Ronnie by Hanging Stone with Coving Stone in the far distance

Ronnie by Hanging Stone with Coving Stone in the far distance (Photo: Ann Lingard)

There are many shallow pools in The Squash, in which brown fronds of oarweed are growing. “This’ll be good for prawns,” Ronnie tells me. “They hide under the weed. I’ll have to come back here!”
We stand still for a while to enjoy the peace and soft light of the evening, listening to a curlew and oystercatchers; watching a heron wade into a pool up to its chest then pose, motionless, neck curved.

Further North beyond Dubmill are The Shotts, Number 1 and Number 2; and Crinla Lake and the Coving Stone, with Whitestone Gate (marked by a whitish boulder); and Point of Tail scar which goes out into the Firth from Crinla.
Some people also call The Shotts ‘The Roads’: “They’re like straight roads going out. The old tale is that they were done by the Romans. The ‘coral’ was cleared, the stones cleared. They’d throw the big stones out to the sides. But you’d hardly see them now, the stones have got pushed about and overgrown.” I wondered if the reason for the ‘roads’ had been to make safe passage for boats to come up the shore, but Ronnie thought they were for catching fish. “ You’d put fishing lines across – the cod would swim up and get caught.”
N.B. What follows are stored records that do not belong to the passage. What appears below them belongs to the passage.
{"formula": "PtNi3GeSi3", "sg": "Pm", "case": "+1% uniaxial strain along [100]", "xc": "PET-OMAD-S (machine-learned potential)", "V/N [A^3/atom]": 13.0}
{"formula": "HfGeSi2O8", "sg": "P2", "xc": "MACE-MPA-0 (machine-learned potential)", "relative energy vs. C222 ordering [meV atom⁻¹]": -15.86}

[PET-OMat-S (machine-learned potential)] orthorhombic HfNbTi2Si4 (Pmmm, #47), (100) in-plane biaxial strain of +1.6%, no out-of-plane cell relaxation: strain-induced change in total energy = 7.421 meV per atom, average in-plane normal stress (+ tensile, − compressive) = 4.569 GPa
[GGA-PBEsol] cubic SrHF (F-43m, #216), (001) in-plane biaxial strain of +1.5%, no out-of-plane cell relaxation: strain-induced change in total energy = 2.310 meV per atom, average in-plane normal stress (+ tensile, − compressive) = 1.845 GPa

Within transition-state theory on optB88-vdW//r2SCAN+rVV10, the reaction Ru(dmbd)(CO)3 → Ru(dmbd)(CO)2* + CO* (Ru(dmbd)(CO)3 = tricarbonyl(2,3-dimethylbutadiene)ruthenium) at a full inhibitor layer of butylphosphonic acid (bound by BuPO3H2 → PC4H10O3* + ½ H2; 5.7 per nm²) on Ru(0001) (clean surface) (1.57 nm² cell, gas at 10 Pa) (remark: not checked against measurements; a surface atom is drawn up, over an unknown barrier; from a constrained structure, not a true saddle; includes a rearrangement of the surface; other bonds change too; the final products' energy is unknown; the reference layer relaxed to a lower form; the top may be a constrained point on the way into the layer; with estimated vibrations) is found to have a log10 of the net rate per site in s⁻¹, ignoring competing reactions (150 °C) of -62.2, a log10 of the net rate per site in s⁻¹, ignoring competing reactions (250 °C) of -50.9 and a log10 of the net rate per site in s⁻¹, ignoring competing reactions (350 °C) of -43.1.
The reaction [C6H5N]H* + HfCl4 → [C6H5N]HfCl3* + HCl at a full inhibitor layer of aniline (bound by aniline + OH* → C6H6N* + H2O; 3.9 per nm²) on a-Ta$_2$O$_5$ (4.7 OH/nm²) (1.27 nm² cell, gas at 10 Pa) was studied in transition-state theory on optB88-vdW//r2SCAN+rVV10 (remark: not checked against measurements; one patch of a glass that a learned potential made; the slab has a lower form; with estimated vibrations), where its log10 of the net rate per site in s⁻¹, ignoring competing reactions (150 °C) equals -15.2, its log10 of the net rate per site in s⁻¹, ignoring competing reactions (250 °C) equals -12.4 and its log10 of the net rate per site in s⁻¹, ignoring competing reactions (350 °C) equals -10.4.
The reaction O-H* + MoO2Cl2 → O-MoO2Cl* + HCl at a full inhibitor layer of bis(dimethylamino)dimethylsilane (bound by SiMe2(NMe2)2 + H* → SiC4H12N* + C2H7N; 1.8 per nm²), less one molecule per cell, on a-Al$_2$O$_3$ (7.2 OH/nm²) (1.11 nm² cell, gas at 10 Pa) was studied in transition-state theory on HSE06-D3(BJ)//r2SCAN+rVV10 (remark: not checked against measurements; one patch of a glass that a learned potential made; the slab has a lower form; with estimated vibrations), where its log10 of the net rate per site in s⁻¹, ignoring competing reactions (250 °C) equals 4.2, its log10 of the net rate per site in s⁻¹, ignoring competing reactions (400 °C) equals 4.1 and its log10 of the net rate per site in s⁻¹, ignoring competing reactions (550 °C) equals 4.0.

Calculated properties

[HSE06 hybrid DFT] InGaAl2P4 (Amm2), neutral aluminum monovacancy (V_Al), supercell size: 32 atoms: calculated widest gap near the Fermi level = 0.621 eV, calculated gap between filled and empty levels = 0.621 eV, net spin moment of the cell = 1 μB, largest spin moment on one atom = 0.203 μB
[DFT-LDA] BaZnO2 (110) surface (Pna2_1), slab thickness = 9.6 Å (remark: doubtful: it includes the strain energy of another functional's geometry): surface energy = 0.77 J/m²
[BEEF-vdW] MgZn2S3 (Cm): calculated widest gap near the Fermi level = 2.685 eV, calculated gap between filled and empty levels = 2.685 eV
[HSE03] W4PtCuAl10 (I4/mmm), iron-for-aluminum substitution (Fe_Al) (next to 8 Al and 4 W), x_Fe = 10%: density of states within about 0.4 eV of the Fermi level = 0.312 states/eV per atom, spin polarisation near the Fermi level = -19.03 %, net spin moment of the cell = 5.031 μB, largest spin moment on one atom = 3.397 μB
[DD-RSH-CAM] LiMnPO5 (P-1): calculated widest gap near the Fermi level = 3.633 eV, calculated gap between filled and empty levels = 3.633 eV, largest spin moment on one atom = 2.791 μB
[TM] HfTiSnS6 (Cm) (remark: doubtful: it includes the strain energy of another functional's geometry): formation energy = -1.18 eV per atom
[DFT-LDA] Ga2PSb (11-20) surface (P3m1), slab thickness = 6.1 Å: electron affinity = 4.71 eV
[DFT (PBEsol)] Sc3IrO7 (C222_1), neutral scandium self-interstitial (Sc_i), supercell size: 44 atoms (remark: not the ground state): density of states within about 0.4 eV of the Fermi level = 0.318 states/eV per atom, spin polarisation near the Fermi level = -40.66 %, net spin moment of the cell = 4.92 μB, largest spin moment on one atom = 0.745 μB
[r2SCAN meta-GGA] Li4Ge2S5O (Cm): volume = 18.1 Å³ per atom
[r2SCAN meta-GGA] In2Al3As4Sb (I-4m2), neutral antisite aluminum on the arsenic sublattice (Al_As) (site 1 of 2), relative to the pure elements, supercell of 30 atoms: formation energy = 3.24 eV
[r2SCAN meta-GGA] Pd3Au4Cu (C2/m): lattice constant a = 8.713 Å, lattice constant b = 4.055 Å, lattice constant c = 8.078 Å
[N12] Pt2Ge (P31m), beryllium-for-germanium substitution (Be_Ge) (site 1 of 2), 1 out of 9: density of states within about 0.4 eV of the Fermi level = 0.333 states/eV per atom
[HSE06 hybrid DFT] MgB7 (Imma), Sc substituting for Mg (12-fold site), 1 in 4 (remark: doubtful: it includes the strain energy of another functional's geometry): substitution energy = -0.56 eV
[rVV10] TeOSe (P2_1/m), phosphorus-for-selenium substitution (P_Se), 1 out of 8: substitution energy = 1.36 eV
[DFT (PBEsol)] Mo, substitutional zirconium (Zr_Mo), 1 out of 32: density of states within about 0.4 eV of the Fermi level = 0.644 states/eV per atom
[DFT (PBEsol)] NbNi (110) surface (P4/mmm), slab thickness = 5.7 Å: density of states within about 0.2 eV of the Fermi level = 0.992 states/eV per atom
[r²SCAN-L] Ba3Ti2MoO9 (P-3m1), neutral titanium monovacancy (V_Ti), relative to the pure elements, supercell of 30 atoms (remark: doubtful: it includes the strain energy of another functional's geometry): formation energy = 5.98 eV
[PET-MAD-S 1.6 (machine-learned potential)] CuPN2 (I-42d), F substituting for N, 1 in 16: substitution energy = 0.16 eV
[DFT-LDA] YWO4 (010) surface (C2/c), slab thickness = 10.9 Å: density of states within about 0.2 eV of the Fermi level = 0.526 states/eV per atom
[HSE06 hybrid DFT] La2ZnIrO6 (P21/c), (010) surface, 5.7 Å film: largest spin moment on one atom = 0.526 μB
[r2SCAN meta-GGA] Mg3N2 (10-10) surface (P6_3/mmc), slab thickness = 12.0 Å: electron affinity = 2.77 eV
[DFT (PBEsol)] MgScAu2 (Fm-3m), neutral magnesium monovacancy (V_Mg), supercell size: 64 atoms: density of states within about 0.4 eV of the Fermi level = 0.529 states/eV per atom
[DFT (PBEsol)] Ta4Pt (I4/m), nickel-for-platinum substitution (Ni_Pt), 1 out of 5: density of states within about 0.4 eV of the Fermi level = 0.797 states/eV per atom
[BLYP] Co2AlGe (Fm-3m): density of states within about 0.4 eV of the Fermi level = 0.488 states/eV per atom, spin polarisation near the Fermi level = 16.36 %, largest spin moment on one atom = 0.621 μB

Computed values

As measured, undoped RbScSe2O6 (P63mc) has an optical gap of 4.9 eV (298 K, UV-vis diffuse reflectance). Within hybrid DFT (HSE06), S substituting for O (4-fold site) in RbScSe2O6 (P63mc) (1 in 24) is found to have a computed maximum bandgap in the neighbourhood of the Fermi energy of 4.487 eV and a computed E_gap (HOMO-LUMO) of 4.487 eV.

Within hybrid DFT (HSE06), a neutral vacancy on the Pt sublattice (V(Pt)) in PtSrH4 (Immm) (calculated in a cell of 36 atoms) is found to have a computed maximum bandgap in the neighbourhood of the Fermi energy of 2.751 eV and a computed E_gap (HOMO-LUMO) of 0.000 eV.

Lu on the Y site (Lu(Y)) in YBa2B2O6Cl (P2_1/m) (site fraction 1/4) was studied in DFT (PBEsol), where its computed maximum bandgap in the neighbourhood of the Fermi energy equals 4.260 eV and its computed E_gap (HOMO-LUMO) equals 4.260 eV.

Within DD-PBE0, Na on the Ge site (Na(Ge)) in Ge2N2O (Cm) (site fraction 1/12) (remark: doubtful) is found to have a computed maximum bandgap in the neighbourhood of the Fermi energy of 2.281 eV.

I asked him about the rows and triangle of stones off Mawbray, but he didn’t know what they were for: “There’s all kinds of funny shapes.” (Recently someone suggested it was “a Roman fish-garth” or holding-pond – but it’s perhaps unlikely the formation would have survived so long.)

The ship's keel

The ship’s keel (Photo: Ann LIngard)

On the way back to the village Ronnie shows me the keel of an ancient shipwreck on Ship’s-Keel Scar. Encrusted with marine life, it is scarred by the sharp-edged, wide cuts of hack-saws as people have attempted to extract copper nails. What’s the story of the wreck? No-one seems to know, it’s part of the oral history of the shore that has been forgotten.